Later this year, Microsoft and Twitter will bake the microblogging service into the TV channel listings displayed by the Xbox One.
“Twitter will be directly integrated into Xbox One’s TV experience in the U.S.,” announced Microsoft in a blog post.
Users won’t have to reach for a smartphone or tablet to keep up with Twitter conversations surrounding TV shows as they air. “Twitter will be optimized for the biggest screen in your house in a smart, contextual way—offering the ability to see Tweets related to the cable or satellite TV shows you’re watching as they’re happening,” added the company.
In a video previewing the new functionality, Xbox Live Director of Programming Larry Hryb revealed that Microsoft and Twitter are working on embedding “a custom Twitter experience” into the Xbox One program guide. In addition, the companies plan to launch a new “Trending” section that displays the most tweeted about TV shows.
As a show is in progress, pressing the View button on the controller will sprout a mini guide filled with related tweets. “In the mini guide, you can see the conversation that is happening on Twitter through the stream that includes relevant hashtags for each show, the official Twitter handles and tweets from the cast and crew,” said Hryb.
It also promises to be an interactive experience, said Hryb. “From within the tweet stream, you can favorite and re-tweet directly from your Twitter account.” Viewing tweets will not require users to be logged into Twitter, he noted.
“We’re enhancing that experience on the Xbox One with a unique Watch with Twitter integration,” Jana Messerschmidt, vice president of business development and platform at Twitter, said in a statement. “It will now be easier to discover what shows are trending in real-time on Twitter, tune-in and follow the conversation right from within the Xbox One interface.”
The news comes after Microsoft this week issued an update that allows all users to access streaming apps like Netflix and Hulu.
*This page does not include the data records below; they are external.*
Q: What does DFT (r2SCAN) give for a free-standing 1.84 nm thick (010) film of NiSi in Pnma (11 atomic layers, 300 K, current along [001]) (remark: not checked against measurements)?
A: The ballistic conductance per unit width at E − E_F = -0.2 eV is 10.1 G₀/nm, the ballistic conductance per unit width at E − E_F = -0.1 eV is 10.2 G₀/nm, the ballistic conductance per unit width at E − E_F = +0.1 eV is 9.81 G₀/nm and the ballistic conductance per unit width at E − E_F = +0.2 eV is 9.98 G₀/nm.

Task: estimate the r²SCAN with a full core hole result for an O atom (neighbours Ga at 1.87 Å (which has 4 O), Zn at 1.95 Å (4 O), Zn at 2.10 Å (4 O), Zn at 2.11 Å (4 O)) in a-InGaZnO (In:Ga:Zn = 1:3:6) (defect-free, quenched sample 4, 1 eV broadening, energy scale calibrated to ZnO's measured peak) (remark: not checked against measurements; a learned potential made the glass).
Answer: maximum cross-section σ_max of the 1st of 4 O K-edge absorption peaks 1.41 Mb, O K-edge XAS intensity at the top of peak 2 of 4 (as a cross section) 0.88 Mb, σ_abs at the 3rd of 4 O K-edge peaks 0.40 Mb and absolute height of the 4th of 4 oxygen K-edge XAS peaks 0.43 Mb

Q: What does r²SCAN + SOC + Boltzmann transport with a constant mean free path give for HfIrSn in P-62m (r2SCAN structure) (remark: not checked against measurements)?
A: The transverse Lorentz-force magnetoresistance Δρ/ρ (mean over three axes, B × MFP = 100 T nm) is 1.0 %, the transverse Lorentz-force magnetoresistance Δρ/ρ (mean over three axes, B × MFP = 1000 T nm) is 41 %, the orbital LMR at B × MFP = 100 T nm (mean of three axes) is 0.26 % and the orbital LMR at B × MFP = 1000 T nm (mean of three axes) is 6.3 %.

Task: estimate the DFT (r2SCAN) result for P21/c-phase ZrO2 doped with germanium (3.12% of cations) and containing uncompensated oxygen vacancies (3.12% of oxygen sites) (stress-free, one quasi-random Zr31GeO62 cell) (remark: not checked against measurements).
Answer: energy above the polar orthorhombic phase (Pca2_1) -40.0 meV per formula unit

Q: What does DFT (PBEsol) give for TiO2 in the rutile structure with Al on 2 of the Ti sites and Li on 2 of the interstitial sites in 8 formula units (lowest arrangement found, stress-free, space group C2, the ideal rutile cell's axes a ≤ b) (remark: the same calculation in r2SCAN+rVV10 missed its lab check; undoped rutile TiO2 comes out much too soft)?
A: The soft-mode wavenumber along a is 195 cm^-1, the soft phonon frequency for polarization along b is 195 cm^-1, the soft-mode wavenumber along c is 162 cm^-1, the fraction of the a-axis ionic permittivity due to the soft mode is 0.42, the ratio of the soft-mode dielectric strength to the ionic permittivity along b is 0.38 and the c-axis soft-mode contribution normalized to the c-axis ionic dielectric constant is 0.25.

Q: What does harmonic transition-state theory on RPBE//rev-vdW-DF2 give for the surface reaction H2O(ads) + Cl(ads) → HCl(ads) + OH(ads) on γ-TiAl(110), Al-terminated (remark: a lower minimum lies just before the saddle)?
A: The log10 of the site-normalized forward rate constant in s⁻¹ at unit coverages, 200 °C is 6.3, the log10 of the site-normalized forward rate constant in s⁻¹ at unit coverages, 300 °C is 7.2 and the log10 of the site-normalized forward rate constant in s⁻¹ at unit coverages, 400 °C is 7.8.

Task: estimate the ωB97M-V/SMD//B3LYP-D4 result for the wet-etch reaction in which aqueous HF2⁻ breaks the Si-Si bond of silicon modeled as a SiH2(SiH3)-SiH3 cluster (3 further explicit waters, etchant at 1 mol/L, associative path) (remark: this method missed its lab check; no saddle was found, so a constrained structure stands in for it).
Answer: relative Gibbs energy of TS2 (Si-Si cleavage, 25 °C, separated reactants = 0) 104.5 kJ mol⁻¹

Q: What does DFT (r2SCAN) give for carbon interstitial migration in W (path: the lowest for long-range travel) (remark: the same calculation in PBEsol missed its lab check)?
A: The migration volume ΔV_m = ∂E_m/∂P is 1.3 Å^3, the lowest slope of migration energy vs. tensile biaxial strain in the (110) plane among hop orientations is -78 meV/%, the dE_m/dε for in-plane biaxial strain, (110) plane (ε > 0 in tension, max. over orientations) is 65 meV/%, the minimum strain derivative of the migration barrier over orientations, uniaxial stress along [100] (tensile strain positive) is -79 meV/% and the largest (most positive) strain coefficient of the migration energy among orientations, under uniaxial tension along [100] is 121 meV/%.

Q: What does optB88-vdW//rev-vdW-DF2 give for the step N2H4* + Cl* → NH2NH* + HCl* on Ru(0001) with a preadsorbed Cl coverage of 6.9 nm⁻² (1.02 nm² cell) (remark: the same calculation in rev-vdW-DF2 missed its lab check on clean surfaces' barriers; an adsorbed state may be short-lived; the barrier may be too high, as the path starts above the reactants' lowest state)?
A: The reverse activation barrier from the separately adsorbed products is 0.43 eV.

Q: What does harmonic transition-state theory on RPBE//rev-vdW-DF2 give for the reaction cyclo[CH2CH2CH2CHCH]* → cyclo[CH2CH2CHCHCH]* + H* on Si-terminated tetragonal MoSi2(112)?
A: The base-10 logarithm of the forward reaction rate constant in s⁻¹ at 200 °C is 6.5, the base-10 logarithm of the forward reaction rate constant in s⁻¹ at 300 °C is 7.8, the base-10 logarithm of the forward reaction rate constant in s⁻¹ at 400 °C is 8.7 and the log10 of the fraction of gas-phase collisions with the surface that lead to reaction at 300 °C is -7.4.

Task: estimate the r²SCAN+rVV10 result for polar orthorhombic (Pca21) Hf0.5Zr0.5O2 with Y on 12.5% of the cation sites, Ge on 6.25% of the cation sites and compensating vacancies on 3.12% of the O sites (stress-free, one quasi-random Hf13Zr13Y4Ge2O62 cell, single domain, axis 1 the long one and 3 along the polarization as counted from fluorite) (remark: not checked against measurements).
Answer: elastic constant C44 63 GPa, elastic constant C55 66 GPa and elastic constant C66 96 GPa

Task: estimate the PBEsol (partly with r²SCAN force constants) + T-matrix and Boltzmann transport result for a potassium-for-indium substitution in bixbyite In2O3 (S6-symmetric In site, charge -2, no free-carrier scattering, 1e20 defects/cm³) (remark: the same calculation in r2SCAN missed its lab check on dopants that give free carriers; rough, as an atom is too loosely held to be harmonic).
Answer: average defect scattering rate of 0.5 THz phonons from mass contrast alone 0.0073 ns⁻¹, average defect scattering rate of 1 THz phonons from mass contrast alone 0.11 ns⁻¹, average defect scattering rate of 1.5 THz phonons from mass contrast alone 0.54 ns⁻¹, average defect scattering rate of 2 THz phonons from mass contrast alone 1.8 ns⁻¹, average defect scattering rate of 3 THz phonons from mass contrast alone 14 ns⁻¹ and average defect scattering rate of 4 THz phonons from mass contrast alone 31 ns⁻¹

Previously, such apps were only available to members of the paid Xbox Live Gold multiplayer and matchmaking service.
Xbox One’s Loss Is Windows’ Gain
Microsoft also announced that Kinect for Windows v2, a motion sensor based on the peripheral that currently ships with the Xbox One, is available for preorder by developers. “Sensors purchased during the preorder phase will be shipped in July, at which time we will also release a public beta of our software development kit (SDK),” pledged the company in a statement.
Last month, the company announced that it would start unbundling the Kinect from the Xbox One on June 9. The new, lower-cost Xbox One base SKU will cost $399 compared with the $499 that the full bundle commands at retail.